What was it that made these four musically untutored pop stars stand out in such high relief from their contemporaries? And has their music proved to be of lasting interest, as their admirers of four decades ago predicted it would?
...
It is, I suspect, no accident that after 1970, none of the four Beatles would write any songs or make any recordings comparable in quality to the ones they made as a group. Together, their musical limitations had been offset by the creative synergy of their collaboration (as well as by the discreet guidance of George Martin, their
producer-mentor). When they began to work independently, the limitations overwhelmed them, and they spent the rest of their lives struggling in vain to rival the achievements of their youth.
The historical significance of these achievements, however, cannot be overstated. After the Beatles, rock-and-roll would never be the same. What started out as a stripped-down, popularized blending of country music and rhythm-and-blues intended for consumption by middle-class teenagers evolved into a new musical dialect in which it was possible to make statements complex and thoughtful enough to seize and hold the attention of adult listeners.
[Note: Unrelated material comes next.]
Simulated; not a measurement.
{"formula": "Y4NiAl3", "space_group": "P4/mmm", "property": "orbital make-up of the electronic states", "method": {"name": "r²SCAN, with Löwdin's projections of the states", "program": "our DFT code", "known_error": "In our tests on 61 crystals, our DFT code and VASP agreed within 0.05 eV on a centre and 1 point on a share nine times in ten, but another choice of orbitals often changes a share by 10 to 60% of itself, and typically moves a centre by 0.1 eV, or by 0.3 for an early metal's d and 0.7 for a metal's p."}, "notes": ["Our DFT code projects the states on free atoms' orbitals, made orthogonal by Löwdin's method, and our own script averages over energy, so counts and shares are approximate.", "A shell's centre is the mean energy of the middle 80% of its filled states, over all its element's atoms, and its marks are the means around their 10% and 90% points. Its count includes its share of the bonds, so a formally empty shell has one too.", "Energies are from the Fermi level, and states are counted down to −12 eV, or −17 for Y 4d and Al 3p. A shell may have gaps between its marks, so its centre is a mean and needn't be a level. Weight in a distant band can pull a mark far out, and the centre too.", "Densities of states are of both spins, and are converged to about 5%, except beside narrow peaks and in dips. Those at the Fermi level are averaged over about 0.1 eV, so beside a steep edge they take in its tail.", "The rest of the states lies in shells that aren't named, such as most elements' outer s, or in no orbital, as between the atoms. Most metals' empty p shells aren't projected on, so their neighbours' counts and shares take in part of that weight.", "The d shell of Y is wide enough to take in part of the neighbours' states, so its weight in the filled states and at the Fermi level can be too high."], "caution": "The crystal's structure or ground state is in some doubt; see the notes after the results.", "structure": {"cell": {"a": 3.508, "c": 14.537}, "sites": [["Y", "2g", 0, 0, 0.1109], ["Y", "2g", 0, 0, 0.3697], ["Ni", "1c", 0.5, 0.5, 0], ["Al", "1d", 0.5, 0.5, 0.5], ["Al", "2h", 0.5, 0.5, 0.241]], "relaxed_in": "r²SCAN", "starting_structure": "a calculated one from the Alexandria database"}, "values": {"filled_shells": {"Y 4d": {"electrons_per_atom": 2.2, "centre_eV": -2.07, "lower_mark_eV": -4.8, "upper_mark_eV": -0.4}, "Ni 3d": {"electrons_per_atom": 8.9, "centre_eV": -1.83, "lower_mark_eV": -2.4, "upper_mark_eV": -1.1}, "Al 3p": {"electrons_per_atom": 2.2, "centre_eV": -2.17, "lower_mark_eV": -4.9, "upper_mark_eV": -0.7}}, "states_at_the_fermi_level_per_eV_per_atom": 0.35, "mean_states_per_eV_per_atom_in_ranges_from_the_fermi_level": {"−1.5 to 0 eV": 0.65, "−0.3 to 0 eV": 0.42, "0 to 0.3 eV": 0.45, "0 to 1.5 eV": 0.81}, "shares_at_the_fermi_level_percent": {"Y 4d": 53, "Al 3p": 19, "Ni 3d": 14, "the rest": 14}, "states_at_the_fermi_level_per_eV_per_atom_of_its_element": {"Y 4d": 0.37, "Ni 3d": 0.39, "Al 3p": 0.18}}, "ground_state": {"method": "r²SCAN", "program": "our DFT code", "energy_above_hull_meV_per_atom": 71, "magnetic_order": "antiferromagnetic", "kind_of_order_is_decided_in_this_method": false}, "notes_on_the_results": {"notes": ["Within 1.5 eV of the Fermi level the density of states, per eV and atom and averaged over about 0.1 eV, is highest (1.25) at +1.10 eV. Within 1.5 eV of the Fermi level it is lowest (0.35) at the Fermi level.", "The remaining notes are on the crystal's structure and ground state.", "The magnetic order is undecided, since the lowest states are too close to rank with confidence. Only some starts reach its moments, and DFT often gives such a metal moments that the real one lacks, so this one's may not be real."]}, "run_times": {"this_property": ["Our DFT code, r²SCAN single point with density of states, 3 runs (16 atoms, 14×14×14 k-mesh for the density of states, spin-polarised): from 2.4 min (7×7×7 k-mesh) to 2.7 min (11×11×11 k-mesh) on 16 vCPUs (Intel Xeon), summing to 7.7 min."]}}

This is not to say that rock in general has always repaid such close attention. Unlike jazz, which developed with great speed from a purely functional accompaniment of social dancing into a full-fledged art music of the highest possible seriousness, most rock has remained as commercial as the simplest-minded pop music of the pre-rock era. But between the late 60’s, when rock became the lingua franca of the baby boomers, and the late 90’s, when the disintegration of the common culture brought its stylistic hegemony to an end, the best rock groups had much to offer the serious music lover."